Data distribution of a MPP system.

The goal is that all nodes work equally.

For a MPP system one would rather not distribute the data by date. The reason is that data is often requested in form of timeintervals, meaning that some nodes are idle.

Aggregations on a MPP system can be often done without any data exchange between the nodes.

Joins are more complex. Local joins are possible if the tables to be joined have the same distribution key. Otherwise one get a global join, which needs redistribution of data between the nodes.

The resdistribution overhead is critical to make the system valueable.

 

What means ACID?

Stands for Atomicity, Consistency, Isolation, Durability;

ACID gives guiding principles that can ensure database transactions can be processed reliably.

  • Atomicity: Essentially, an atomic transaction ensures that any commit you make finishes the entire operation successfully or, in cases of the connection being lost in the middle of an operation, the database is rolled back to its state prior to the commit being initiated.
  • Consistency: refers to maintaining data integrity constraints. If a databse enters into an illegal state the process will be aborted and changes roll back to their previous, legal state.
  • Isolation: Isolated transactions are considered to be "serializeable". Multiple transaction at the same time can only occur as long as the have no possibility to influence each other.
  • Durability: ensures that changes made to the database (transactions) that are successfully commited will survive permanently.

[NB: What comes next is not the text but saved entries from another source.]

* lead pyrotantalate (Pb₂Ta₂O₇) in Cmc2₁: HSE06 (remark: without LO-TO splitting) highest-frequency Γ mode without LO–TO splitting 870 1/cm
DFT results

SiF2* → SiF* + F* step on the Si-terminated IrSi(011) slab (axes b < a < c); r2SCAN+rVV10//rev-vdW-DF2 (remark: not checked against measurements); ΔrE for separately adsorbed species: 0.20 eV
β-ZrF4(100), ligand transfer F* + BCl3 → Cl* + BFCl2, which hands Cl to a top Zr atom (originally bonded to 6 F; already with 2 Cl in place of as many F), 1.54 nm² cell; rev-vdW-DF2//r2SCAN+rVV10 (remark: not checked against measurements; other bonds change too); energy of the separated products relative to the separated reactants: -0.31 eV
cyclo[CH2CH2CH2CHCHCH]* → chd* + H* on Rh(111), chd: 1,3-cyclohexadiene; rev-vdW-DF2 (remark: not checked against measurements); ΔrE for separately adsorbed species: -0.23 eV
Cl-terminated Si(100)-(2×1), one Cl per dimer atom, etch step (*Si)2(*SiCl)SiCl + Cl(g) → (*Si)(*SiCl)SiCl2 + *Si• (Cl• breaking the Si-Si back bond), simulation cell with a 1.18 nm² cross-section parallel to the surface; rev-vdW-DF2//r2SCAN+rVV10 (remark: not checked against measurements; its electronic state is in doubt; other bonds change too; without the halogen atom's spin-orbit coupling); energy of reaction, separated reactants to product: -1.44 eV
Cu2O(100) with 5.6 bridging OH per nm² (a model of copper's native oxide), reaction [C2H3O2]* + Ru(EtCp)2 → EtCp* + [C2H3O2]Ru(EtCp)* (Ru(EtCp)2 = bis(ethylcyclopentadienyl)ruthenium) at a full inhibitor layer of acetic acid (bound by AcOH + OH* → C2H3O2* + H2O; 5.6 per nm²), 1.43 nm² cell; HSE06-D3(BJ)//r2SCAN+rVV10 (remark: not checked against measurements; a surface atom is drawn up, over an unknown barrier); reaction energy with the products still adsorbed, referenced to the separated reactants: 3.82 eV
methylated amorphous SiO2 with 2.8 Si-CH3/nm² and 1.4 OH/nm² (model of SiOCH), reaction Ru(tmm)(CO)3 → Ru(tmm)(CO)2* + CO (Ru(tmm)(CO)3 = tricarbonyl(trimethylenemethane)ruthenium) at a full inhibitor layer of HCOOH (bound by HCOOH + OH* → CHO2* + H2O; 1.4 per nm²), cell footprint 1.45 nm²; optB88-vdW//r2SCAN+rVV10 (remark: not checked against measurements; one patch of a glass that a learned potential made; the slab may have a lower form); reaction energy with the products still adsorbed, referenced to the separated reactants: 0.68 eV; reaction energy to the fully separated products, referenced to the separated reactants: 0.99 eV
elementary step cyclo[CCCH2CH2CHCHCH2CH2]* + O* -> cyclo[CCCH2CH2CHCHCH2CH]* + OH* on the Ru(0001) surface; r2SCAN+rVV10//rev-vdW-DF2 (remark: not checked against measurements); ΔrE for separately adsorbed species: 0.45 eV
clean Pt(111), reaction Mo(MeCp)(CO)2(NO) → Mo(MeCp)(CO)(NO)* + CO* (Mo(MeCp)(CO)2(NO) = dicarbonyl(methylcyclopentadienyl)(nitrosyl)molybdenum), cell footprint 1.07 nm²; optB88-vdW//r2SCAN+rVV10 (remark: not checked against measurements; its electronic state is in doubt); reaction energy from the separated reactants to the adsorbed products, with the surface annealed: -3.72 eV
CHOH(a) → HCO(a) + H(a) on the Si-terminated (112) face of the tetragonal polymorph of MoSi2; RPBE//rev-vdW-DF2 (remark: not checked against measurements; the surface itself rearranges); ΔrE for separately adsorbed species: -0.49 eV
CHCHC(O)CHCCHC* fragmentation step giving CCHCCHCO* + C2H2* on an Ni(111) slab; RPBE//rev-vdW-DF2 (remark: not checked against measurements); ΔrE for separately adsorbed species: -0.41 eV
SiCH3* dissociation to CH3* + Si* at the (110) surface of molybdenum; optB88-vdW//rev-vdW-DF2 (remark: not checked against measurements); ΔrE for separately adsorbed species: 0.03 eV
splitting of surface-bound Co(CH2CHCH2) into surface-bound Co(CH2CHCH) and H on the Co/Si-terminated (100) face of CoSi already carrying 15.4 adsorbed silicon atoms per square nanometer, 1.17 nm² of surface per periodic cell; RPBE//rev-vdW-DF2 (remark: this method puts whole depositions too far uphill; the surface itself rearranges; the layer rearranges into a higher form than its reference, and a lower one may exist); ΔrE for separately adsorbed species: 0.13 eV
hydroxylated m-HfO2(-111) with 2.3 terminal and 2.3 bridging OH plus 2.3 H2O per nm², etch step *Hf + *OH + HF(g) + HF(g) → *Hf-F + HF(g) + H2O(g) (HF turning OH into H2O, with a second HF as the proton's relay), simulation cell with a 1.31 nm² cross-section parallel to the surface; HSE06-D3(BJ)//r2SCAN+rVV10 (remark: not checked against measurements; the product is barely a minimum); energy of reaction from the isolated reactants to the adsorbed products, without desorption: -2.26 eV
amorphous Si3N4 with 4.3 NH2 and 4.3 NH per nm², reaction tBuCOOH → O2CtBu* + H* (by O-H scission, opening one of the surface's Si-N bonds; tBuCOOH = pivalic acid), 1.16 nm² cell; r2SCAN+rVV10 (remark: not checked against measurements; its edge-sharing tetrahedra may be unusually reactive; one patch of a glass that a learned potential made; the slab has a lower form); reaction energy with the products still adsorbed, referenced to the separated reactants: -1.42 eV
the reaction (Cp)* → cyclo[CCHCHCHCH]* + H* on Al-terminated θ-CuAl2(001); optB88-vdW//rev-vdW-DF2 (remark: not checked against measurements); ΔrE for separately adsorbed species: -0.06 eV
Al–F scission in adsorbed Al(N(CH3)2)2F yielding surface-bound Al(N(CH3)2)2 and F fragments on Al-terminated γ-TiAl(110); rev-vdW-DF2 (remark: this method puts whole depositions too far uphill); ΔrE for separately adsorbed species: 0.48 eV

MPP System basically avoid Overhead necessary for Online Transaction Processing (OLTP). What does this mean?

 

  1. minimal locking: no row locks but table locks only
    • MPP is not approbriate for e-business systems, where constantly new entries need to be implemented on a table.
    • we have only bulk loads and do then queries
  2. column oriented design and compression
  3. small table redundancy replication instead of broadcasting
  4. no Redo-/Archive Logs: no point-in -time restore as we are used from a Oracle database. We actually don't need that because we can roll back.
  5. update = delete+insert

What is a database?

A databse system is a data management system that follows the ACID standard.

It consists of two important components. The database management system (DBSM) and the actuual database.

What is a relational database?

enable a structured storage of data.

relational databases use SQL

it is designed with the ER Diagram (Entity Relationship Diagram), which helps to explain the logical structure of databases.

 

What is a NoSQL database?

Relatively young technology that stores data in a unstructured form.

What are the advantages of database systems?

  1. Avoidance of redundancy.
  2. DBSM systems allow for complex data analysis methods.
  3. DBSM systems are request-optimized. data can be read very fast.